Finally, following Goodenough, we have focused on whether/how information contained in children’s drawings might be used in cognitive assessment – but we do not mean to suggest that drawings alone are sufficient to this task or that other metrics are inherently flawed. Instead we believe that structure in drawings can provide a complementary source of information to other common metrics that may better capture how patterns of developmental change across verbal and nonverbal aspects of cognition. It remains an empirical question whether richer characterization of structure in children’s drawings capture patterns of variation that elude other measures; answering this question will require application of methods like those we have developed to much larger longitudinal datasets.

Conclusion

Human figure drawings have long been used as a simple, fun, and ecologically valid tool for estimating the development of cognition over childhood.

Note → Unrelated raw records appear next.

Relaxed structures from a DFT study of Cl substituting for Si at the coincidence interface of tetragonal MoSi2(110) with Ti(0001)

They can include metastable forms and reference structures, such as a clean host or a free molecule. Learned potentials proposed many of the starting structures, and made any amorphous part.

A slab (ClMo24Si47Ti36, net moment 8.8 μB), relaxed in r2SCAN with the first 21 atoms held:
108
Lattice="9.0347 0 0 4.4959 7.8367 0 0 0 33.43" pbc="T T F"
Ti 10.516 4.363 13.016
Ti 2.945 1.771 13.257
Ti 9.066 1.794 13.306
Ti 4.446 4.381 13.315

Variants of the checklist method pioneered by Florence Goodenough remain in widespread use today in the assessment of drawings, and are able to capture important information about a child’s mental abilities in a manner that taxes many cognitive faculties but does not rely on language. The current work shows, however, that drawings encode rich, multi-dimensional structure beyond what checklists can capture, and that such structure relates more systematically to a child’s demographic and mental characteristics than checklists have suggested. These patterns extend across time and culture, can be efficiently measured with contemporary computational/behavioral methods, and offer a new window into patterns of cognitive change over time in the developing child.